Modern Middle Eastern Studies Colloquia : DPhil lunchtime series Historical national constructions in the Middle East
Modern Middle Eastern Studies Colloquia : DPhil lunchtime series Historical national constructions in the Middle East
Ahmed Dailami, DPhil candidate in Oriental Studies, St Antony’s College
The Last Kings Standing: Defeating Nationalism in the Arabian Peninsula Unlike most of the post-colonial world, the Arab States of the Gulf’s relationship with the West is not one mediated by ‘under’ or ‘uneven’ development, but by abundance. This has carved out a particular place for the Arabian Peninsula in the catalogue of postcolonial nation-states. This paper examines what this fact means for nationalism as a political force in a region where it was historically defeated, and where popular sovereignty was never adopted as the basis of government. Specifically, I ask how has nationalism in the Gulf continue threatened and shaped the ideological coherence of monarchy as a modern political form, and the forms of resistance that came against it during the early to mid twentieth century. The paper ends with a discussion why conservative political thought, and particularly loyalist monarchism continues to be labelled traditional, tribal, or simply religious as ways to dismiss or ignore it, even when their historical potency is not well captured by any such descriptions.
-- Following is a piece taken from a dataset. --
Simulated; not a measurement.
{"formula": "SrSnO3", "space_group": "Pnma", "property": "pair of antisites", "of": {"defect": "Sn and Sr on each other's sites", "charge": 0}, "method": {"name": "r²SCAN supercell, relaxed in a fixed cell", "program": "dft", "known_error": "It wasn't checked against measurement; in seven tests a larger cell changed it by up to 0.34 eV, and may change it by more where the two atoms aren't neighbours or leave their sites."}, "notes": ["Two nearby atoms of unlike elements, from among Sn and Sr, were exchanged in a supercell of 80 atoms that repeats every 11.4 Å, and all atoms were relaxed in the fixed cell.", "Only the neutral defect was calculated, though in a crystal with a gap a charged one may cost less.", "The values leave out spin–orbit coupling.", "The remaining notes are on the crystal's structure and ground state.", "The gap in r²SCAN is typically 20 to 30% too narrow, by our tests."], "values": {"energy_to_exchange_two_nearby_atoms_eV": 4.6}, "structure": {"cell": {"a": 5.73, "b": 8.087, "c": 5.721}, "sites": [["Sr", "4c", 0.0268, 0.25, 0.4944], ["Sn", "4a", 0, 0, 0], ["O", "4c", 0.4865, 0.25, 0.5673], ["O", "8d", 0.2178, 0.5354, 0.7174]], "relaxed_in": "r²SCAN", "starting_structure": "a measured one from the Crystallography Open Database"}, "ground_state": {"method": "r²SCAN", "program": "dft", "energy_above_hull_meV_per_atom": 0, "magnetic_order": "none"}, "notes_on_the_results": {"notes": ["The cheapest pair is Sn–Sr (3.38 Å), whose exchange takes 4.60 eV.", "The mean distance to the atoms that were nearest to each site goes from 2.06 to 2.32 Å with Sr on Sn's site (6 O, which end at 2.25 to 2.41 Å) and from 2.63 to 2.33 Å with Sn on Sr's site (6 O, which end at 2.09 to 3.20 Å). The distances that shorten by 0.4 Å or more, to under 3.6 Å, are 1 O–Sn from 2.67 to 2.09 Å, 1 O–Sn from 2.54 to 2.13 Å, 2 O–Sn from 2.81 to 2.16 Å, 3 O–O from 3.53 to 2.91 Å, 1 O–O from 4.27 to 3.35 Å, 1 O–O from 4.52 to 3.50 Å and 1 more, which may include new bonds. Besides, 2 O move by 0.6 to 0.7 Å.", "The crystal's gap in r²SCAN is 2.62 eV, and the swap leaves no level deep in it, and no free electrons or holes.", "A learned potential (PET-OMat) gave DFT its first guesses, and found no other low minimum by pushing the atoms around this pair, leaving aside any in which it goes back. Also relaxed: Sn–Sr (3.63 Å), 0.08 eV higher; Sn–Sr (3.53 Å), 0.20 eV higher; Sn–Sr (3.48 Å), 0.24 eV higher."]}, "run_times": {"this_property": ["The learned potential PET-OMat, relaxations of a supercell with an antisite pair (80 atoms, 4 defect positions): 1.7 min on 16 vCPUs (AMD EPYC).", "r²SCAN relaxation in a fixed cell, 7 runs (80 atoms, 8 k-points): from 36 s (5 steps) to 53 s (6 steps) on 16 vCPUs (AMD EPYC), summing to 5.0 min.", "r²SCAN single point, 14 runs (80 atoms): from 41 s (8 k-points, spin-polarised) to 79 s (16 k-points) on 16 vCPUs (AMD EPYC), summing to 13 min.", "r²SCAN single point, 2 runs (20 atoms): 12 s (32 k-points) and 15 s (64 k-points) on 4 vCPUs (AMD EPYC).", "Together these used 5.4 vCPU-hours.", "Its runs, timed or not, include those on the perfect crystal."]}}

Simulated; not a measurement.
{"formula": "La3LuSe6", "space_group": "Pnnm", "property": "relaxed structure and ground state", "method": {"name": "SCAN", "program": "VASP 6.6.1", "in_general": "The crystal is relaxed with density functional theory in VASP, a plane-wave PAW code, using SCAN, a meta-GGA functional, with spin. DFT starts from a learned potential's guess (PET-MAD or PET-OMat) where that lies near the starting structure, and from the starting structure too where the guess goes far. A few collinear magnetic orders are tried wherever a moment survives, and the relaxation keeps the starting symmetry unless such an order lowers it. All this is at 0 K, for perfectly ordered crystals, without zero-point energy, spin–orbit coupling, a Hubbard U or long-range dispersion forces. VASP gives the energies, forces and stresses, and our own optimiser moves the atoms and the cell, with the stress corrected for the finite cutoff."}, "values": {"volume_Å3_per_atom": 27.27, "density_g_per_cm3": 6.49, "formation_energy_eV_per_atom": -2.248, "band_gap_eV": 0.75, "least_direct_gap_eV": 0.75, "magnetic_order": "none"}, "structure": {"cell": {"a": 14.734, "b": 17.725, "c": 4.177}, "sites": [["La", "4g", 0.2484, 0.101, 0], ["La", "4g", 0.3182, 0.8497, 0], ["La", "4g", 0.4521, 0.2811, 0], ["Lu", "2a", 0, 0, 0], ["Lu", "2c", 0, 0.5, 0], ["Se", "4g", 0.1047, 0.2466, 0], ["Se", "4g", 0.1233, 0.889, 0], ["Se", "4g", 0.1862, 0.7099, 0], ["Se", "4g", 0.1866, 0.4776, 0], ["Se", "4g", 0.4092, 0.5772, 0], ["Se", "4g", 0.4777, 0.1041, 0]], "relaxed_in": "SCAN", "starting_structure": "a measured one from the Crystallography Open Database", "before_relaxation": {"space_group": "Pnnm", "cell": {"a": 14.62, "b": 17.574, "c": 4.154}, "sites": [["La", "4g", 0.2483, 0.0998, 0], ["La", "4g", 0.3191, 0.8488, 0], ["La", "4g", 0.4509, 0.2814, 0], ["Lu", "2a", 0, 0, 0], ["Lu", "2c", 0, 0.5, 0], ["Se", "4g", 0.105, 0.2457, 0], ["Se", "4g", 0.1255, 0.8902, 0], ["Se", "4g", 0.1866, 0.7102, 0], ["Se", "4g", 0.1875, 0.4764, 0], ["Se", "4g", 0.4091, 0.5785, 0], ["Se", "4g", 0.4767, 0.1051, 0]]}}, "measured": ["Measured at 193 K: a = 14.620 Å, b = 17.574 Å and c = 4.154 Å (Jin et al., Inorganic Chemistry, 2007; COD 4338937). The relaxed volume is 2.2% larger. In the measured cell, the relaxed fractional coordinates put every atom within 0.04 Å of its measured place."], "notes_on_the_results": {"notes": ["Relaxed La₃LuSe₆: space group Pnnm, 40 atoms in the primitive cell, 27.27 Å³ per atom, 6.49 g/cm³", "Neighbours: La1 has 8 Se at 3.00 to 3.38 Å. La2 has 7 Se at 2.96 to 3.15 Å. La3 has 8 Se at 3.04 to 3.24 Å. Lu1 and Lu2 have 6 Se at 2.68 to 2.83 Å [LuSe₆ octahedron, angles 84 to 96°]. Se1 and Se3 have 5 La at 3.00 to 3.34 Å. Se2 has 1 Lu at 2.68 Å and 3 La (1 at 2.96 and 2 at 3.04 Å). Se4 has 1 Lu at 2.78 Å and 4 La (2 at 3.08 and 2 at 3.17 Å). Se5 and Se6 have 2 Lu at 2.81 to 2.83 Å (95 to 96° apart) and 3 La at 3.12 to 3.38 Å.", "Formation energy: −2.248 eV per atom, from double hcp La (space group P6_3/mmc), hcp Lu (space group P6_3/mmc, ferromagnetic in SCAN, unlike the real metal) and trigonal Se (space group P3_121).", "Magnetism: no moments survive from a start with parallel spins.", "Band gap (SCAN): 0.75 eV, direct, at Γ."]}, "run_times": {"this_calculation": ["The learned potential PET-MAD, first guess at the structure, which DFT may not use (40 atoms): 10 s on 4 vCPUs (AMD EPYC).", "VASP, SCAN single point, 3 runs (40 atoms): from 40 min (24 k-points) to 49 min (6 k-points, spin-polarised, light settings) on 16 vCPUs (AMD EPYC), summing to 2.3 h.", "The learned potential PET-OMat, finite-difference Hessian to precondition DFT's relaxation (40 atoms): 13 s on 4 vCPUs (AMD EPYC).", "VASP, SCAN relaxation (40 atoms, 10 k-points, 9 steps): 5.3 h on 16 vCPUs (AMD EPYC).", "VASP, SCAN single point with band energies (40 atoms, 24 k-points, bands at 73 k-points): 2.4 h on 16 vCPUs (AMD EPYC).", "Together these used 159 vCPU-hours."]}}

Hussein Omar, DPhil candidate in History, Magdalen College
More Islamic than the Khalif: Morality and Fanaticism in late Khedival Egypt
This paper covers the years between Abbas Hilmi II’s accession to the vice-regal throne in 1892, and Lord Cromer’s abrupt departure from Egypt in 1907. It examines the effect of a number of important reforms that would transform the nature of politics in Egypt. These colonial reforms were predicated on novel conceptual distinctions between ‘religion’ and ‘politics’. As articulated by Cromer, religion was not only to be irrational, and its adherents fanatical, but also private, domestic and therefore impossible to control. By contrast, politics needed to be surveilled, censored and proscribed, lest it prove obstructive to the British presence in Egypt. Thus, from 1892 onwards, Egyptians were increasingly able to do things under the guise of religion that they were unable to do in the name of politics. This chapter examines these transformations and attempts to demonstrate how a ‘fugitive’ politics began to take place under the cover of religion. More than anyone, the Khedive would become emblematic of this phenomenon. Not long after his accession, Lord Cromer began to implement a series of reforms restricting the Khedive’s political sovereignty. Refusing to be a straitjacketed puppet, the Khedive reinvented his role into that of a moral Islamic authority, in imitation of, and in competition with, the Caliph. As Cromer strove to hinder political activity among the Egyptian people and the press, the Khedive worked to imbue hitherto value-neutral mores—what people wore, ate, and drank, even how they died— with political significance, using an influential network of spies, students and shaykhs. By his deposal in 1914, he would be transformed into a Mahdi figure, invoked in the protests which shook Egypt in 1919. Through the activities of the Khedive in the last decade of the nineteenth century and the first decade of the twentieth, the anti-colonial movement became aligned with Islam, which became the chief vehicle for political opposition, and the main register in which it would find expression. This process would culminate in the violent, sectarian events of 1910-11, which confirmed the Britons’ worst suspicions of their subjects’ fanaticism, and thereby gave seeming credence to the former’s claim to being the only force capable of guaranteeing the ‘impartiality’ of the state.